6.2 The Delhi High Court has recognised that a person may construct a house according to his plans, requirements and compulsions. He may even arrange for his children and family to stay there, so that they are nearby, an arrangement which can be mutually supportive. The Hon’ble Delhi High Court went on to observe further that physical structuring of the new residential house, whether it is lateral or vertical cannot come in the way of considering the building as a residential house.
6.3 The assessee before us constructed the residential house which consisted of three independent units and as per the decision of Hon’ble Delhi High Court such a residential house cannot be permitted to act as an impediment to the allowance of deduction under section 54/54F.
7. The Hon’ble Madras High Court in the case of Tilokchand & Sons (supra) held that the dislocation of newly purchased residential houses will not alter the position for interpretation of the word “a residential house” to the effect that it may include more than one residential houses.
7.1 In the decision (supra) the Hon’ble Madras High Court also considered the impact of the amendment by Finance (No.2) Act of 2014 w.e.f. 01.04.2015 which could operate only prospectively from AY 2015-16. The present case before us is prior to that.
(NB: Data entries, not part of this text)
DFT results

Q: What does PBE0-D3(BJ) give for gaseous ReCp(CO)3?
A: The shortest Re-C bond length (center to ligand) is 1.908 Å, the longest Re-C bond length, centre to ligand is 2.308 Å, the q(Re) of the central atom, IAO is 0.57 e and the central-atom Re charge from Bader charge analysis is 1.22 e.

Task: estimate the r2SCAN result for B_Si in diamond cubic silicon (remark: may be far off, from a poor partition).
Answer: net atomic charge of B from Bader analysis, defect charge state -1 -1.29 e

Q: What does LAK on r2SCAN geometries give for an In atom (bonded to 5 O at 2.07 to 2.20 Å) in In-Ga-Zn oxide (amorphous, 5:1:6 metal atomic ratio) (defect-free, quenched sample 2) (remark: such values missed their lab check, which had only other elements; a learned potential made the glass)?
A: The C_Q(¹¹⁵In) is 207 MHz.

Task: estimate the ωB97M-V//PBE0-D3(BJ) result for the gas-phase reaction CH3CHCH2 → CH2CH + CH3 (remark: not checked against measurements).
Answer: 298 K enthalpy of reaction 426.4 kJ/mol

Task: estimate the r2SCAN+rVV10 result for wurtzite ZnO with Be on 25% of the cation sites ((0001) film at -1% biaxial strain, one quasi-random Zn36Be12O48 cell) (remark: this method missed its lab check).
Answer: ε∞ (E ⊥ c) 3.86 and out-of-plane optical dielectric constant (parallel to c) 3.97

Q: What does r2SCAN+rVV10//rev-vdW-DF2 give for the reaction Al(C2H5)(Cp)* → Al(C2H5)* + (Cp)* on Al-terminated Al3Ti(110) (remark: the same calculation in rev-vdW-DF2 missed its lab check; the saddle has no imaginary mode on a rigid slab)?
A: The barrier height from the adsorbed reactant to the transition state is 0.20 eV.

Q: What does r2SCAN+rVV10 give for W_i within the layer of freestanding monolayer WSe2 (2H phase) under a biaxial tensile strain of 4%?
A: The most stable charge state for EF at midgap is 0.00 e.

Q: What does r2SCAN give for a substrate-free layer, 0.67 nm thick, parallel to the (010) plane of orthorhombic nickel monosilicide (Pnma) (4 atomic layers, with 3.5 O atoms/nm² adsorbed in an ordered layer on the top face, 300 K, current along [100]) (remark: not checked against measurements)?
A: The conductance per unit width in the ballistic limit (Fermi energy shifted by -0.2 eV) is 3.17 G₀/nm, the conductance per unit width in the ballistic limit (Fermi energy shifted by -0.1 eV) is 3.50 G₀/nm, the conductance per unit width in the ballistic limit (Fermi energy shifted by +0.1 eV) is 3.30 G₀/nm and the conductance per unit width in the ballistic limit (Fermi energy shifted by +0.2 eV) is 4.35 G₀/nm.

Q: What does r2SCAN+rVV10 give for acetylacetone (enol) adsorbed on amorphous SiO2 with 2.1 OSiMe3 and 2.1 OH per nm² (coverage 0.69 per nm², reacted: C6H11O2 (with CH3 from the surface, on Si)) (remark: not checked against measurements; one small patch, and a learned potential made the glass; the surface is metastable, as it has a lower form; other products may be lower)?
A: The adsorption energy of the reacted state relative to the gas-phase molecule (negative if exothermic) is -1.07 eV.

Q: What does optB88-vdW//rev-vdW-DF2 give for cyclo[CCHCHCHCH] adsorbed on Ru(10-11) (remark: the same calculation in rev-vdW-DF2 missed its lab check)?
A: The formation energy relative to CH4(g) and H2(g) is 4.13 eV.

Task: estimate the r2SCAN+rVV10//rev-vdW-DF2 result for the reaction Ir(cod)* + O* → Ir* + cyclo[CH(O)CH2CH2CHCHCH2CH2CH]* on Ir(111) (cod: 1,5-cyclooctadiene) (remark: the same calculation in rev-vdW-DF2 missed its lab check; only an estimate, as no saddle converged).
Answer: barrier height from the separately adsorbed reactants 3.15 eV

Task: estimate the RPBE-D3//r2SCAN+rVV10 result for CHF3 adsorbed on fluorinated monoclinic HfO2(001) with 7.6 bridging F per nm² (coverage 0.95 per nm², intact) (remark: not checked against measurements; one of several forms of this termination; the surface is metastable, as it has a lower form).
Answer: adsorption energy, negative when adsorption is favourable -0.33 eV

In this view of the matter, reliance upon the amended law w.e.f. 01.04.2015 by the Ld. AO is misplaced.
7.2 The Hon’ble Madras High Court in the decision (supra) also held that in the first part of section 54(1) of the Act, the words ‘being a Residential House’ coupled with the words ‘Buildings or Lands’ (plural) appurtenant purchased thereto both clearly indicate the plural sense. The Court further observed that the word ‘a ‘in section 54(1) prior to amendment w.e.f. 01.04.2015 would normally mean one. But it can in some circumstances include within its ambit and scope plural number also. It may be two or three or even more. The very need to amend the later part of section 54(1) seems to have been to restrict such plurality to be included in word ‘a’ by inserting “one residential house” w.e.f. 01.04.2015.
8. Relying on the decision of Hon’ble Delhi High Court in the case of Gita Duggal (supra) in which the Hon’ble Delhi High Court quoted with approval the decision of Hon’ble Karnataka High Court in Smt. K.G. Rukminiamma’s case (supra), the Ld. CIT(A) held that word ‘a’ may represent the multiple residential units so long as they are in the same building and contiguous to each other and used as single residential house. In the present case the claim of deduction under section 54 of the Act is for a residential house built up on three adjacent contiguous plots. He further observed that the principle of multiple residential houses/units holds good till these units are in same physical location and contiguous to each other. We are inclined to agree with the above observations and findings of the Ld. CIT(A).
9. In view of the foregoing discussion and on the facts and in the circumstances of the case of the assessee, we do not find substance in the contentions raised by the Revenue in its appeal. Hence we hold against the Revenue.
10. In the result, appeal of the Revenue is dismissed.
Order pronounced in the open court on 1st August, 2022.